Spot prices are dynamic

I know that I mentioned exact prices, but Spot prices do change at least once per month. So take the numbers I just mentioned with a pinch of salt. Also bear in mind that not all regions in GCP have GPUs available. On average you should expect to pay 60–91% less for a GPU with spot pricing than a full-priced GPU. And you only have to pay for what you use.

Resilience/Redundancy/Parallelism

To take advantage of Spot VMs and GKE you need to write your own machine learning jobs in a way that they can be distributed across multiple nodes and multiple GPUs and are able to cope with frequent failure. So parallelism, distribution of training, and restarting jobs on failure will be key to being able to take advantage of Spot VMs.

The code for creating a GKE Cluster with Spot VMs using Terraform

I am going to show you how to create a GKE Cluster with Spot VMs automatically using Terraform. 

At the time of writing, the ability to create a node pool with Spot VMs is still a preview feature. So in order to create a cluster with Spot VMs we need to unlock some beta features in Google’s Terraform module.

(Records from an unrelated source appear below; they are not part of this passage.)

Computed values

CuAlHf2N4 [P3m1]
functional: r²SCAN
modulus of rigidity: 76 GPa
Young's modulus: 204 GPa

K<sub>3</sub>ScBr<sub>6</sub> [R-3]
functional: HSE
calculated bandgap energy: 4.83 eV

Mg<sub>15</sub>BeO<sub>16</sub> [Cm]
functional: r2SCAN0
formation enthalpy: -2.96 eV per atom

MgMoO<sub>4</sub> [P-1]
functional: r2SCAN, at 300 K with vibrations
r2SCAN volume at 300 K including vibrational effects: 13.26 Å3/atom
observed: MgMoO4 (C2/m): volume = 13.23 Å³/atom (293 K, diffraction)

DFT results

r2SCAN gives MoPt3Zn2 [P4/mmm, no. 123] an interband ε2 at 3 eV of 14 and an interband ε2 at 5 eV of 10.

r2SCAN predicts that TlTa(PO4)2 [P-3m1, no. 164] has a me* in the ab plane of 0.76 m0.

r2SCAN+rVV10 gives La4BiTe2S [P2/m, no. 10] a cell volume per atom of 32 A^3/atom.

r2SCAN gives LaIr2P2 [P4/nmm] a cell volume per atom of 17 A^3/atom.

r2SCAN gives La3Co2Sn4 [C2/m, no. 12] an electronic density of states N(EF) with SO coupling of 0.51 per eV per atom.

r2SCAN predicts that YSbO2S [P21/m, no. 11] has a band-gap shift per unit pressure of -45.0 meV/GPa, a theoretical ∂Eg/∂(ln V) of 3.44 eV, a theoretical derivative of the smallest direct gap with respect to ln V of 2.48 eV and an inverse volume compressibility of 76.4 GPa.

r2SCAN gives La2Ru2B2C [C2/m, no. 12] (remark: metallic, and in good metals electrons carry most of the heat) a Pugh's ductility index (B/G) of 2.30, a longitudinal speed of sound of 4.95 km s⁻¹, a transverse wave speed cT of 2.59 km s⁻¹, a mean sound velocity vm of 2.90 km s⁻¹, a θ_Debye of 337 K and a κ_min of 0.86 W m⁻¹ K⁻¹.

r2SCAN+rVV10 gives VTe4 [P4/mcc] a band-gap shift per unit pressure of 42.7 meV/GPa, a theoretical ∂Eg/∂(ln V) of -1.52 eV, a theoretical derivative of the smallest direct gap with respect to ln V of -0.94 eV, a log-log slope of magnetic moment versus volume of 0.82 and an inverse volume compressibility of 35.7 GPa.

To do that you will see in the file terraform/gke.tf the following source code:

module "gke" {
depends_on = [google_service_account.gke-sa, google_project_service.kubernetes, google_project_service.compute, google_project_service.iam]
source                     = "terraform-google-modules/kubernetes-engine/google//modules/beta-public-cluster"
version                    = "19.0.0"
....
}

We are using a beta submodule called beta-public-cluster which enables us to create a node pool with a Spot VM. 

And in the terraform/providers.tf file you will see:

provider "google" {
   credentials = var.gcp_credentials
   project = var.gcp_project_id
   region = var.gcp_region
}

provider "google-beta" {
   credentials = var.gcp_credentials
   project = var.gcp_project_id
   region = var.gcp_region
}

You need both the google provider and the google-beta provider setup.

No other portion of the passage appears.